Gabriel teamed up with composer/arranger John Metcalfe to craft these arrangments. First, Gabriel does follow my cardinal rule if you are going to cover songs by other artists: do something different with them. He has certainly done that with these tunes. But there is a sameness about this effort. The tone is, overall, pretty somber and dark. On almost all of the tracks he slows down the pace, and some are offered as glacial dirges (like Radiohead's "Street Spirit"). Gabriel has always possessed one of my favorite voices in rock music. And this orchestral setting does allow his vocals' many tones and colors to come through.

Some of these tracks really are stunning reinterpretations. The opening two are my favorites. David Bowie's "Heroes" starts so quietly and whispered that it feels it will flutter away at the slightest touch. But Gabriel and Metcalfe masterfully build the tension and drama in a thrilling middle section. And I love what Gabriel does with Paul Simon's once jaunty "Boy in the Bubble." Here he turns the tune on its head, making it a melancholy piano ballad more akin to Sinatra's "One For the Road" as opposed to Simon's original musical vision of the song. But Simon's lyrics to the same song are shown in totally different and darker tones. This cover is transformative of the original. Not necessarily better, but transformative.

He reaches back to his prog roots a bit with a dramatic journey through Arcade Fire's "My Body Is a Cage," which is partially successful. On the other hand, his take on Randy Newman's great "I Think It's Going To Rain Today" is pretty conventional (not nearly as interesting as Joe Cocker's version from the 70's). And as intriguing as Peter Gabriel doing Neil Young could be, he picks the boring "Philadelphia" and basically redoes Neil's original yawn-inducing arrangement. One of Neil's dullest songs in his entire catalogue.

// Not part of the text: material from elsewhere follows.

When PbBi2Te2Se2 (P2/m) (ε_[100] = +1.5%, uniaxial) is calculated with r²SCAN+rVV10, the hole conductivity effective mass (directional harmonic mean) is 0.219 m_e, the energy difference ΔE with respect to the unstrained lattice is 1.109 meV atom⁻¹ and the axial stress under uniaxial loading (tensile positive) is 0.767 GPa. When CaCdOS (P6_3mc) is calculated with r²SCAN, the hole conductivity effective mass (directional harmonic mean) is 0.570 m_e. We ran SCAN on BaHfV2O8 (P-3m1) (remark: doubtful) and found that its hole conductivity effective mass (directional harmonic mean) is 2.154 m_e. We ran rev-vdW-DF2 on lead metasilicate (PbSiO3) (Pmmn) (remark: doubtful) and found that its hole conductivity effective mass (directional harmonic mean) is 1.698 m_e. When RbKLiAs (P2_1/m) is calculated with HSE06 (remark: doubtful), the hole conductivity effective mass (directional harmonic mean) is 3.217 m_e. We ran r²SCAN on Pb2Sb2Te3S2 (Cm) and found that its hole conductivity effective mass (directional harmonic mean) is 0.176 m_e. When Ag3GeF7 (R3m) (ε_[11-20] = -1.5%, uniaxial) is calculated with GGA-PBEsol (remark: doubtful), the hole conductivity effective mass (directional harmonic mean) is 4.565 m_e. When SrYF5 (P4/mmm) (at the lattice parameters of SrLaF5) is calculated with r²SCAN (remark: doubtful), the hole conductivity effective mass (directional harmonic mean) is 3.651 m_e. When Na2SrCdSb2 (P-4m2) is calculated with AK13 (remark: doubtful), the hole conductivity effective mass (directional harmonic mean) is 0.580 m_e. When CsRbTeSe (P3m1) is calculated with MS1, the hole conductivity effective mass (directional harmonic mean) is 2.130 m_e. When Ag4SiGeS6 (Cm) (pressurized to 2 GPa) is calculated with MS1, the hole conductivity effective mass (directional harmonic mean) is 0.984 m_e. When MgBeZn2Se4 (I-42m) is calculated with GGA-PBEsol, the hole conductivity effective mass (directional harmonic mean) is 0.326 m_e, the modulus of rigidity (Hill average) is 27.85 GPa, the VRH-averaged elastic modulus E is 72.85 GPa, the elastic tensor component C11 is 91.02 GPa and the elastic tensor component C12 is 51.63 GPa. We ran GGA-PBEsol on MgMnMo2O8 (P2) (+1% (010) biaxial strain, out-of-plane dimension fixed) and found that its hole conductivity effective mass (directional harmonic mean) is 1.079 m_e, its maximum atom-resolved spin moment is 4.162 Bohr magnetons, its energy difference ΔE with respect to the unstrained lattice is 1.890 meV atom⁻¹ and its direction-averaged in-plane stress σip (positive for tension) is 3.233 GPa. When BaAl2Ga2O7 (P6_3/m) is calculated with r²SCAN, the hole conductivity effective mass (directional harmonic mean) is 2.276 m_e. When C14H6Br2O2 (P-1) (pressurized to 6 GPa) is calculated with rVV10 (remark: doubtful), the hole conductivity effective mass (directional harmonic mean) is 3.528 m_e. When C10H8I2N2Pt (C2/c) (pressurized to 4 GPa) is calculated with TM (remark: doubtful), the hole conductivity effective mass (directional harmonic mean) is 2.258 m_e. We ran GGA-PBEsol on Ba3CdO4 (Cmmm) (remark: doubtful) and found that its hole conductivity effective mass (directional harmonic mean) is 0.851 m_e. We ran rev-vdW-DF2 on W3MoSe4Te4 (Cm) (+2% uniaxial strain along [100], other dimensions held) (remark: doubtful) and found that its hole conductivity effective mass (directional harmonic mean) is 0.592 m_e. We ran r²SCAN on Ga4Al3InAs6P2 (Cm) and found that its hole conductivity effective mass (directional harmonic mean) is 0.218 m_e. We ran SCAN on Mg2ZrPbO6 (R3) (+1% biaxial strain parallel to (0001)) (remark: doubtful) and found that its hole conductivity effective mass (directional harmonic mean) is 2.184 m_e. We ran r²SCAN-L on carbon oxysulfide (COS) (R3m) (pressurized to 3 GPa) and found that its hole conductivity effective mass (directional harmonic mean) is 3.137 m_e. We ran r²SCAN+D3(BJ) on tellurite (tellurium dioxide) (-4.5% biaxial strain parallel to (001)) and found that its hole conductivity effective mass (directional harmonic mean) is 0.786 m_e and its direction-averaged in-plane stress σip (positive for tension) is -4.452 GPa. We ran GGA-PBEsol on CuZn2AlTe4 (Ama2) and found that its hole conductivity effective mass (directional harmonic mean) is 0.207 m_e and its E − E(I-42m ordering) is 12.03 meV atom⁻¹. When Cu3AgAl4O8 (R-3m) is calculated with BLYP+D3(BJ), the hole conductivity effective mass (directional harmonic mean) is 1.123 m_e.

Simulation summary

According to LDA (VWN), sodium on the lithium site (NaLi) in NbLiO2 (P63/mmc, hexagonal) (doped with 25% sodium) has a calculated largest spacing between adjacent energy levels near the Fermi level of 2.165 eV and a calculated HOMO-LUMO gap of 1.570 eV. At the HSE06@PBE level, AlGa2P3 (C2, monoclinic) shows a calculated smallest direct gap of 2.310 eV. According to DFT (LDA), MoWTa2P4 (P-6m2, hexagonal) has a DOS within ~0.4 eV of EF of 0.426 states/eV per atom. According to rVV10, ZnAl2SiAs4 (I-42m) has a volume per atom of 23.2 A^3/atom. According to DFT-PBEsol, ZnMgHgBe3Te6 (Cm, monoclinic) has an enthalpy of formation of -0.33 eV per atom. According to CAM-B3LYP, Nb3Sb2Te5 (I-43m) (remark: doubtful: the step to a band edge, which was taken from another method's bands, may not hold here) has a calculated largest spacing between adjacent energy levels near the Fermi level of 3.604 eV and a calculated HOMO-LUMO gap of 3.604 eV. According to DFT (r2SCAN), a CuCo(11-20) slab (R-3m, rhombohedral) (d_slab = 7.4 Å) has a magnetization M of 0.94 μ_B/atom. At the BEEF-vdW level, Fe4Pt3CuNi (Cm) (remark: doubtful: it includes the strain energy of another functional's geometry) shows an enthalpy of formation of -0.10 eV per atom. According to r2SCAN+D3(BJ)-ATM, an ultrathin sheet of SnTeS4 (P2/m, monoclinic) (1L) has a cleavage energy of 0.23 J/m2. According to rVV10, Ti substituting for V in V2CdCl6 (C2/m) (1 in 6) (remark: not the ground state) has an energy of substitution of -0.60 eV. At the r2SCAN+SOC level, a CuAu2(001) slab (I4/mmm, tetragonal) (d_slab = 5.5 Å) shows a workfunction of 5.02 eV. At the DFT-PBEsol level, TiZr3HfN5 (I4mm, tetragonal) shows an enthalpy of formation of -1.89 eV per atom. At the optB88-vdW level, a neutral C interstitial in Zr2Ru3In (P4/mmm) (24-atom cell) shows a DOS within ~0.4 eV of EF of 0.401 states/eV per atom. At the optB88-vdW level, palladium on the gold site (PdAu) (6-fold site) in SnAu9Ca2 (C2/m, monoclinic) (1 out of 27) (remark: doubtful: it includes the strain energy of another functional's geometry) shows an energy of substitution of -0.40 eV. According to DFT (LDA), a beta-cristobalite-type GeO2(110) slab (I-42d, tetragonal) (d_slab = 5.4 Å) has an electron affinity of 5.77 eV. According to DFT (LDA), a neutral oxygen interstitial defect (O_i) in InTi2S (R3m, rhombohedral) (28 atoms per supercell) has a DOS within ~0.4 eV of EF of 0.689 states/eV per atom. At the DFT (r2SCAN) level, Y3Ca2LiS6 (C2/m, monoclinic) shows a DOS within ~0.4 eV of EF of 0.296 states/eV per atom, a GH of 46.78 GPa, a Young's modulus (Voigt–Reuss–Hill average) of 114.8 GPa, a ΔH_mix relative to CaYS2 (R-3m) and LiYS2 (R-3m) of -5.788 meV per atom, a Hill-averaged Poisson ratio of 0.227 and a longitudinal wave velocity of the polycrystalline aggregate of 6.133 km s⁻¹. At the DFT (r2SCAN) level, Ag14GaSn (Amm2) shows a DOS within ~0.4 eV of EF of 0.271 states/eV per atom. According to MACE-MPA-0 (machine-learned potential), a neutral neon interstitial defect (Ne_i) in SnZnAg2S2Te2 (Fmm2, orthorhombic) (relative to the pure elements, supercell of 32 atoms) has an energy of formation of 0.27 eV. At the DFT-PBEsol level, the (110) surface of ZrPdAg (I4mm) (4.9 Å film) shows a DOS within ~0.2 eV of EF of 0.823 states/eV per atom. At the DFT-PBEsol level, Co substituting for Cu in Pd3Cu (Pm-3m) (1 in 8) (remark: doubtful) shows a DOS within ~0.4 eV of EF of 1.071 states/eV per atom, a spin polarization P close to the Fermi level of -12.74 % and a total spin moment ms of the cell of 2.55 μ_B. According to DFT (r2SCAN), tellurium on the selenium site (TeSe) in NiSeO4 (Cmcm, orthorhombic) (1 out of 6) has a calculated largest spacing between adjacent energy levels near the Fermi level of 1.867 eV and a calculated HOMO-LUMO gap of 1.867 eV. At the OFR2 level, platinum on the gold site (PtAu) (6-fold site) in In2AuNi2 (P3m1, trigonal) (1 out of 6) (remark: doubtful: it includes the strain energy of another functional's geometry) shows an energy of substitution of -0.13 eV. According to hybrid DFT (HSE06), a LaKS2(11-20) slab (R-3m, rhombohedral) (d_slab = 12.7 Å) has a calculated smallest direct gap of 3.264 eV.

There are some individual triumphs here, but the project as a whole is a failure. I do not think I will ever listen to it again from start to finish, as there is a dull sameness that creeps in about halfway through. But I will return to some individual tracks many times.

**1/2 out of *****

1 comment:

JMW said...

From what I've heard, this sounds like a bit of a snoozefest. I'm curious about the Simon track, but I've heard one or two others that didn't do much for me.